December Theater Preview
Still think Christmas is only for Nutcrackers and Dickens fans? Check out the D.C. theater scene this month, when you can storm the barricades, giggle with Elle Woods or just keep cool, boy.
D.C. will be the first to see the highly anticipated revamping of West Side Story by Arthur Laurents before it heads to Broadway. Why us? The National Theater is where the show was born. (Dec 15).
Signature Theater is only the second theater to tackle its own regional production of Les Miserables, and it will do so in much smaller quarters than usually house the famous turntable-style set (Dec. 2).
Legally Blonde: The Musical is hardly Broadway at is most innovative, but those looking for some frothy musical fun could do worse than head to the Kennedy Center (Dec. 16).
Also This Month
- Forget the date discrepancy; Shakespeare Theater's Twelfth Night opens Dec. 2, starring Chris Innvar and Veanne Cox.

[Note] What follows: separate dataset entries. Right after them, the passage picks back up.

Simulation summary

Calculations on Ti4CrMnInAl (R3m) with PBEsol+DMFT at 600 K with a fixed double counting, paramagnetic yield a theoretical paramagnetic-phase band gap from dynamical mean-field theory of 0.0 eV, an instantaneous local moment from dynamical mean-field theory of 3.09 Bohr magnetons and a long-time local moment from DMFT of 2.35 Bohr magnetons.
Calculations on MnFeRu2 (Pmm2) (double counting: fixed, bands: pbesol, kelvin: 600) with PBEsol+DMFT at 600 K with a fixed double counting, paramagnetic yield a theoretical paramagnetic-phase band gap from dynamical mean-field theory of 0.0 eV, a m*/m_DFT from DMFT of 2.84, a Sommerfeld constant per formula unit calculated within DMFT of 35.8 mJ/(mol K²), a largest dynamically screened local magnetic moment along a single axis in the paramagnetic phase (DMFT) of 1.97 Bohr magnetons and a largest instantaneous local magnetic moment along one axis from DMFT of 2.79 Bohr magnetons.
Calculations on Mn5Si3C (P6_3/mcm) (double counting: fixed, bands: r2scan, kelvin: 600) with r²SCAN+DMFT at 600 K with a fixed double counting, paramagnetic yield a theoretical paramagnetic-phase band gap from dynamical mean-field theory of 0.0 eV and a long-time local moment from DMFT of 0.80 Bohr magnetons.
Calculations on V2WMo (F-43m) with PBEsol+DMFT at 600 K with a fixed double counting, paramagnetic yield a theoretical paramagnetic-phase band gap from dynamical mean-field theory of 0.0 eV, a m*/m_DFT from DMFT of 1.19, a Sommerfeld constant per formula unit calculated within DMFT of 10.6 mJ/(mol K²), a largest instantaneous local magnetic moment along one axis from DMFT of 1.86 Bohr magnetons and a largest dynamically screened local magnetic moment along a single axis in the paramagnetic phase (DMFT) of 0.20 Bohr magnetons.
Calculations on Mn3Ge7 (Im-3m) (double counting: fixed, bands: pbesol, kelvin: 600) with PBEsol+DMFT at 600 K with a fixed double counting, paramagnetic yield a theoretical paramagnetic-phase band gap from dynamical mean-field theory of 0.0 eV, a m*/m_DFT from DMFT of 2.47, a Sommerfeld constant per formula unit calculated within DMFT of 62.2 mJ/(mol K²), a largest dynamically screened local magnetic moment along a single axis in the paramagnetic phase (DMFT) of 1.17 Bohr magnetons and a largest instantaneous local magnetic moment along one axis from DMFT of 2.20 Bohr magnetons.
With r²SCAN+DMFT at 600 K, paramagnetic, we obtain for BaYCu2O5 (P4/mmm) (double counting: following, bands: r2scan, kelvin: 600) a theoretical paramagnetic-phase band gap from dynamical mean-field theory of 0.0 eV.
Calculations on LuCr2Zn4 (I4/mmm) (double counting: fixed, bands: r2scan, kelvin: 600) with r²SCAN+DMFT at 600 K with a fixed double counting, paramagnetic yield a theoretical paramagnetic-phase band gap from dynamical mean-field theory of 0.0 eV, a largest dynamically screened local magnetic moment along a single axis in the paramagnetic phase (DMFT) of 1.72 Bohr magnetons and a largest instantaneous local magnetic moment along one axis from DMFT of 2.64 Bohr magnetons.
Calculations on Zr4MnBi2 (I4/mcm) (double counting: fixed, bands: pbesol, kelvin: 600) with PBEsol+DMFT at 600 K with a fixed double counting, paramagnetic yield a theoretical paramagnetic-phase band gap from dynamical mean-field theory of 0.0 eV, a m*/m_DFT from DMFT of 1.30, a Sommerfeld constant per formula unit calculated within DMFT of 27.4 mJ/(mol K²), a largest dynamically screened local magnetic moment along a single axis in the paramagnetic phase (DMFT) of 0.78 Bohr magnetons and a largest instantaneous local magnetic moment along one axis from DMFT of 2.23 Bohr magnetons.
With PBEsol+DMFT at 600 K with a fixed double counting, paramagnetic, we obtain for CoPdGe (P-62m) a theoretical paramagnetic-phase band gap from dynamical mean-field theory of 0.0 eV, a m*/m_DFT from DMFT of 1.85, a Sommerfeld constant per formula unit calculated within DMFT of 15.2 mJ/(mol K²), a largest instantaneous local magnetic moment along one axis from DMFT of 1.45 Bohr magnetons and a largest dynamically screened local magnetic moment along a single axis in the paramagnetic phase (DMFT) of 0.59 Bohr magnetons.
With r²SCAN+DMFT at 600 K with a fixed double counting, paramagnetic, we obtain for Nb3VN4 (P6_3/mmc) (double counting: fixed, bands: r2scan, kelvin: 600) a theoretical paramagnetic-phase band gap from dynamical mean-field theory of 0.0 eV and a largest dynamically screened local magnetic moment along a single axis in the paramagnetic phase (DMFT) of 1.33 Bohr magnetons.
Calculations on Sr3Ni8B8 (P-1) (double counting: fixed, bands: pbesol, kelvin: 600) with PBEsol+DMFT at 600 K with a fixed double counting, paramagnetic yield a theoretical paramagnetic-phase band gap from dynamical mean-field theory of 0.0 eV, a m*/m_DFT from DMFT of 1.17, a Sommerfeld constant per formula unit calculated within DMFT of 17.1 mJ/(mol K²), a largest dynamically screened local magnetic moment along a single axis in the paramagnetic phase (DMFT) of 0.05 Bohr magnetons and a largest instantaneous local magnetic moment along one axis from DMFT of 1.05 Bohr magnetons.
With PBEsol+DMFT at 600 K with a fixed double counting, paramagnetic, we obtain for CaCoCH (P4_2/mmc) (double counting: fixed, bands: pbesol, kelvin: 600) a theoretical paramagnetic-phase band gap from dynamical mean-field theory of 0.0 eV, a m*/m_DFT from DMFT of 1.60, a Sommerfeld constant per formula unit calculated within DMFT of 10.1 mJ/(mol K²), a largest dynamically screened local magnetic moment along a single axis in the paramagnetic phase (DMFT) of 0.35 Bohr magnetons and a largest instantaneous local magnetic moment along one axis from DMFT of 1.42 Bohr magnetons.
Calculations on Zn3V2N5 (Cmc2_1) (double counting: following, bands: pbesol, kelvin: 600) with PBEsol+DMFT at 600 K, paramagnetic yield a theoretical paramagnetic-phase band gap from dynamical mean-field theory of 0.0 eV, a m*/m_DFT from DMFT of 1.40, a Sommerfeld constant per formula unit calculated within DMFT of 15.1 mJ/(mol K²), a largest dynamically screened local magnetic moment along a single axis in the paramagnetic phase (DMFT) of 0.33 Bohr magnetons and a largest instantaneous local magnetic moment along one axis from DMFT of 1.61 Bohr magnetons.
Calculations on Sr3Ti2VN6 (Pmmn) (double counting: fixed, bands: pbesol, kelvin: 600) with PBEsol+DMFT at 600 K with a fixed double counting, paramagnetic yield a theoretical paramagnetic-phase band gap from dynamical mean-field theory of 0.0 eV, a m*/m_DFT from DMFT of 2.13, a Sommerfeld constant per formula unit calculated within DMFT of 8.3 mJ/(mol K²), a largest dynamically screened local magnetic moment along a single axis in the paramagnetic phase (DMFT) of 0.52 Bohr magnetons and a largest instantaneous local magnetic moment along one axis from DMFT of 1.67 Bohr magnetons.
Calculations on Mo2CoB2 (P4/mbm) (double counting: fixed, bands: r2scan, kelvin: 600) with r²SCAN+DMFT at 600 K with a fixed double counting, paramagnetic yield a theoretical paramagnetic-phase band gap from dynamical mean-field theory of 0.0 eV, a m*/m_DFT from DMFT of 1.31, a Sommerfeld constant per formula unit calculated within DMFT of 10.8 mJ/(mol K²), a largest dynamically screened local magnetic moment along a single axis in the paramagnetic phase (DMFT) of 0.28 Bohr magnetons and a largest instantaneous local magnetic moment along one axis from DMFT of 1.72 Bohr magnetons.
In the lab, CoTe2 (Pnnm) shows a band gap of 0 eV (a metal, no gap). Calculations on mattagamite (CoTe2) (double counting: fixed, bands: r2scan, kelvin: 600) with r²SCAN+DMFT at 600 K with a fixed double counting, paramagnetic yield a theoretical paramagnetic-phase band gap from dynamical mean-field theory of 0.0 eV, a largest dynamically screened local magnetic moment along a single axis in the paramagnetic phase (DMFT) of 0.58 Bohr magnetons and a largest instantaneous local magnetic moment along one axis from DMFT of 1.44 Bohr magnetons.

- If you're off to see the Wizard, make sure to get to the Warner soon, as its Wizard of Oz production only lasts about a week (Dec. 2).
- For the purists, the Ford's Theater A Christmas Carol, this year is at the Lansburgh (Dec. 2).
- Nothing says the holidays like a meditation on an inappropriate relationship: Blackbird at Studio (Dec. 3).
- Winner of the "Assassination of Jesse James Clunky And Pretentious Title" award goes to Rep Stage's The Butterfingers Angel, Mary & Joseph, Herod the Nut, & The Slaughter of 12 Hit Carols in a Pear Tree (but blame William Gibson, not them) (Dec. 3).
- Forum Theater's brilliant production of The Last Days of Judas Iscariot gets a reprisal this month (Dec 5).
- The Neo-Futurists are back: the troupe returns to Woolly for a limited engagement (Dec 15).
- Theodore Bikel in Sholom Aleichem: Laughter Through Tears is Theater J's one-man show (Dec. 17).
- Catch a number of Landless favorites, as the company reprises both Gutenberg The Musical and A Very Merry Unauthorized Christmas Scientology Pageant for the holidays.
Still playing
This weekend's your last chance to see Washington Shakespeare Company's take on All's Well That Ends Well and Woolly's apocalyptic Boom; On Dec 20, Keegan Theater's Glengarry Glen Ross closes; the following weekend marks the end for Round House Theater's Alice; you've got until January to catch the fun Altar Boyz in Bethesda, the fascinating Grey Gardens at Studio, Forever Plaid at Toby's Dinner Theater, Arena Stage's Next To Normal, Isn't It Romantic at MetroStage and Olney's Peter Pan.